Steady-state VRs were calculated using Equation (3), the maximum 15-min CO2 concentration over the school day (08:00 to 15:00), the measured room volume, the average generation rate over the 2 h prior to the time of the maximum CO2 concentration (determined from the 15-min average data), and 400 ppm for the measured outdoor CO2 concentration, which was confirmed using the outdoor measurements. V0,S was calculated using Equation (4), the average per person CO2 generation rate in the classroom, and the number of persons in the classroom in the 2 h period just prior to the peak CO2 concentration. We determined the sensitivity to the time period and outdoor air concentration.
Decay air change rates were estimated using Equation (5), 15-min average CO2 measurements measured at 18:00 and 24:00 for the “evening” period, and concentrations at 24:00 and 06:00 for the “early morning” period. We searched for the maximum and minimum concentrations occurring within ±1 h of the nominal period, which were used as C0 and C1 in Equation (5). Comparable decay air change rates were found using regression to fit Equation (7) (results not shown). In addition, transient mass balance air change rates were estimated for the same periods using the sequence of 15 min average CO2 measurements.
Build-up air change rates were determined using the 2-point method in Equation (8) with an implicit estimate of CS determined using Equations (10) and (11), C0 and C1 measured as 15-min averages, a starting estimate given as 0.9999 × ÂB,0 from Equation (12), and the Newton-Raphson search method, described earlier (also see Supplemental Information). Given the occupancy patterns noted, we selected a nominal period from 08:00 to 12:00, but allowed actual start and end times to vary by ±1 h (as described earlier). The average CO2 generation rate over the selected time window was used to estimate CS. The build-up method was also implemented using the 3-point and ASTM methods (Equations (8), (9) and (13), respectively), the same selected times, and the 15-min concentration at the midpoint time (or the average of two consecutive 15-min concentrations given an even number of observations between C0 and C1).
Transient mass balance air change rates were determined using Equation (16) for three periods: the school day (8:00 to 15:00 p.m.), an evening period (18:00 to 24:00), and an early morning period 24:00 to 06:00). We used an interval of 15 min (Δt = 15 min) for observed and simulated CO2 concentrations, and the CO2 generation rate (using teacher-reported occupancy data). In addition to ATMB, we estimated the replacement air concentration (CR) with constraints (375 ppm < CR < 450 ppm), the children’s metabolic equivalent level within constraints (1.2 < MET < 1.6), and the CO2 concentration at the beginning of the simulation period with a constraint (C > 375 ppm).
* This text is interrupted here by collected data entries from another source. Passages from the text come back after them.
Calculated properties

When an O atom (bonded to 1 In, 1 Ga and 1 Zn; 2.63 Å from the defect) at an O vacancy holding one H (charge +1; as H on metal; the missing O was bonded to 2 In, 1 Ga and 1 Zn; nearest metals Ga at 1.8 Å, In at 2.2 Å, In at 2.6 Å, Zn at 3.6 Å and Zn at 3.7 Å) in amorphous InGaZnO4 of low density (5.53 g/cm³) is calculated with LAK on r2SCAN geometries (remark: such values missed their lab check; a learned potential made the glass; includes a lasting rearrangement of the glass), the oxygen-17 quadrupolar coupling C_Q is 4.44 MHz.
r²SCAN predicts that Cr2 Ga3 O12 Y3 [Ia-3d] (remark: the magnetic order is undecided) has a net spin moment of 0.00 μB/atom. r2SCAN+rVV10 gives Nb1 O10 V1 W1 Zr1 [P2] a net spin moment of 0.00 μB/atom.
tenorite (CuO); r2SCAN+U; energy gain ΔE of the spin-spiral (SS) state vs. the lowest collinear state 0.0 meV per magnetic atom; spin-spiral twist rate q 0 ° per nm; angle away from parallel or antiparallel alignment for the spiral's nearest rotating spins 0.00 deg
CaCuVO4(OH) (P212121); r2SCAN; energy gain ΔE of the spin-spiral (SS) state vs. the lowest collinear state 1.1 meV per magnetic atom; spin-spiral twist rate q 220 ° per nm; real-space periodicity of the spiral magnetic order 16 Å; angle away from parallel or antiparallel alignment for the spiral's nearest rotating spins 63 deg
Mg2VO3 (P-3m1); r2SCAN+U; energy gain ΔE of the spin-spiral (SS) state vs. the lowest collinear state 9.7 meV per magnetic atom; spin-spiral twist rate q 805 ° per nm; real-space periodicity of the spiral magnetic order 4 Å; angle away from parallel or antiparallel alignment for the spiral's nearest rotating spins 60 deg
Calculated properties

(110)-oriented tetragonal Co2 Rh1 Sc3 surface (P4/mmm), film 8.8 angstroms in thickness by PBEsol -> electronic density of states near the Fermi level (within about 0.2 eV) 0.815 states/eV per atom, largest atomic spin magnetic moment 0.000 μB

- cobalt hafnium bromide CoHf₆Br₁₅ (Im3̄m, no. 229): HSE calculated bandgap energy 1.94 eV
Simulation summary

Sc6SeS5 in C2/m, #12 by r2SCAN -> ΔHf -2.06 eV atom⁻¹
SrAg2In2 in Pnma, #62, (111) face by r2SCAN -> surface energy σ 0.77 J m-2
Ag2CdSiTe2Se2 in C2, interstitial Cu by the study of a defect (r2SCAN+rVV10, against HSE06's band edges) -> defect formation energy at mid-gap under the most favorable growth conditions 0.83 eV, midgap interstitial formation energy E_form relative to the elemental phase 0.80 eV
Sc2Cu17 in R-3m, #166, (01-11) face by r2SCAN -> surface energy σ 1.55 J m-2
Rh3Si4 in Pnma, #62 by r2SCAN -> formation energy E_f of the most favorable swap defect between two different elements 1.37 eV
CuGaSeS in I2_12_12_1, #24 by r2SCAN -> compression modulus 77 GPa
Ge2Sb2Se5 in P-3m1, #164 by r2SCAN+rVV10 -> theoretical smallest direct band-gap energy Eg,dir 0.27 eV
Dy4HgSe2 in Cmcm, #63 by r2SCAN+rVV10 -> ΔHf -1.38 eV atom⁻¹
CaNi3Al2 in Cmmm, #65 by r2SCAN -> magnetic moment 0.00 μB per atom
BiSbTe2S in R3m, #160 by HSE06 -> theoretical VBM–CBM gap 0.68 eV
ZrSnO4 in P2/c, #13, (111) face by r2SCAN -> surface energy σ 1.35 J m-2
TiSBr in Pmmn, #59 by r2SCAN+rVV10 -> mean atomic volume 21.8 Å³ per atom
lithium magnesium nitride in Pnma, #62 by r2SCAN -> formation energy E_f of the most favorable swap defect between two different elements 0.53 eV
CaZrGe2O7 in C2, #5, compare: mixture by LDA -> volume in the local-density approximation 12.97 Å³ per atom, LDA formation energy -2.772 eV atom⁻¹
Cs2Ba2(CO3)3 in I2_13, #199 by HSE06 -> theoretical smallest direct band-gap energy Eg,dir 6.29 eV
La5IrSe4 in I4/m, #87, (130) face by r2SCAN -> surface energy σ 0.60 J m-2
SrGaSbO5 in C2/c, #15, (100) face by r2SCAN -> surface energy σ 1.11 J m-2
WRu4Ga3 in R-3m, #166 by r2SCAN -> modulus of elasticity in shear 108 GPa, E 284 GPa
Sr23Hf4RuO32 in Cmmm, #65, (100) face by r2SCAN -> surface energy σ 1.55 J m-2
Ti3AlC4 in Pm-3m, #221, Cu as a dilute alloying solute by r2SCAN -> copper heat of solution 1.15 eV, E_sol(Cu) at the solubility limit 1.31 eV, volume change per Cu solute atom 9.4 Å3, solution enthalpy difference (at saturation minus from the element) 0.16 eV
Pb2Ti3O8 in C2/m, #12, Cl_i by the study of a defect (r2SCAN+rVV10, against HSE06's band edges) -> defect formation energy at mid-gap under the most favorable growth conditions 1.84 eV
MgZnSn in F-43m, #216 by HSE06 -> theoretical VBM–CBM gap 0.00 eV
hexagonal osmium monoboride, (30-31) face by r2SCAN -> surface energy σ 3.43 J m-2
Ba2SnTe3 in Pnma, #62 by HSE06 -> theoretical smallest direct band-gap energy Eg,dir 1.55 eV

A generalized reduced gradient solver using central derivatives estimated these unknown parameters by minimizing the sum of squares between observed and simulated CO2 concentrations. VRs were estimated separately for each period. Each problem used the same initial solution. We also tested the sensitivity of results to the start and stop times and other parameters. Lastly, V0 is reported using both the average and the maximum number of occupants, and the estimated VR.
Outdoor temperatures and wind speeds measured at the airport nearest each school are shown in Table 2. During the school day (08:00–15:00), average temperatures varied considerably (−11 to 13 °C), depending on the day studied. Several days had moderately high wind speeds (up to 9 m/s for the school day average).

3. Results and Discussion

3.1. Comparison of Classrooms

Traces of observed and simulated CO2 levels over a 24-h period in the four classrooms are shown in Figure 1, and VRs determined using the four methods are listed in Table 3. Except where noted, predicted (using the transient mass balance method) and observed CO2 levels matched closely (R2 > 0.94). Results for the four classrooms are discussed in turn.
Figure 1A shows trends for room S07C4. During the study period, the room contained as many as three adults and 41 children. Children were present continuously from 9:30 to 15:00 except for the lunch period (12:00 to 13:00), but the number of occupants fluctuated considerably, and the maximum occupancy occurred at the end of the school day when students from another class briefly joined the room (doubling the number of students). The “pointed” peak at the maximum CO2 concentration reveals that a steady-state level was not reached. During the school day (08:00 to 15:00), CO2 levels (15-min average) reached 2100 ppm, the transient mass balance air change rate was 0.51 h−1, the “steady-state” rate using the observed maximum CO2 level was 0.52 h−1, and build-up rates were 0.31, 0.43 and 0.52 h−1 for the 3-point, implicit and ASTM methods, respectively. All VRs calculated using CO2 fell well below those based on the HVAC schedule (shown in Table 2). Air change rates dropped to 0.14 h−1 in the evening (18:00 to 24:00) and then to 0.10 h−1 in the early morning (24:00 to 06:00). In the unoccupied period, CO2 trends followed the expected exponential decay, and the decay and transient mass balance methods gave comparable results. Based on the latter, V0 was 2.6 L·s−1·person−1 using the average occupancy (16.5 persons), but only 0.99 L·s−1·person−1 using the maximum occupancy (43 persons), an unusually large difference resulting from the large change in occupancy. CO2 levels remained above outdoor levels through the night and the next morning, a result of the previous day’s high CO2 levels and the low VR when the building was unoccupied and the HVAC system shutdown.
Figure 1B shows results for S14C2. The teacher in this classroom often shut-off the UV (the only mechanical system in the room) due to noise and opened an outside door for ventilation. This classroom contained one adult and up to 20 children. The room was continuously occupied from 07:30 to 11:45, emptied for a 45 min lunch period, and then reoccupied for two smaller classes (with a gap in between) in the afternoon. During the school day, CO2 levels reached 1440 ppm, the transient mass balance and 3-point build-up VR estimates were both 0.77 h−1; the steady state and other build-up VR estimates were lower (Table 2). V0 was 5.5 L·s−1·person−1 using the average occupancy (12.6 persons) and 3.1 L·s−1·person−1 using the maximum occupancy (22 persons). During the (unoccupied) evening and early morning periods, VRs dropped 5- to 10-fold, and the transient mass balance and decay air change rates matched closely, although CO2 levels in the early morning had only small changes, which increased uncertainty and decreased fit (e.g., R2 = 0.82). Like Figure 1A, CO2 levels the following morning remained (slightly) elevated over outdoor levels, a result of a particularly low VR during this period.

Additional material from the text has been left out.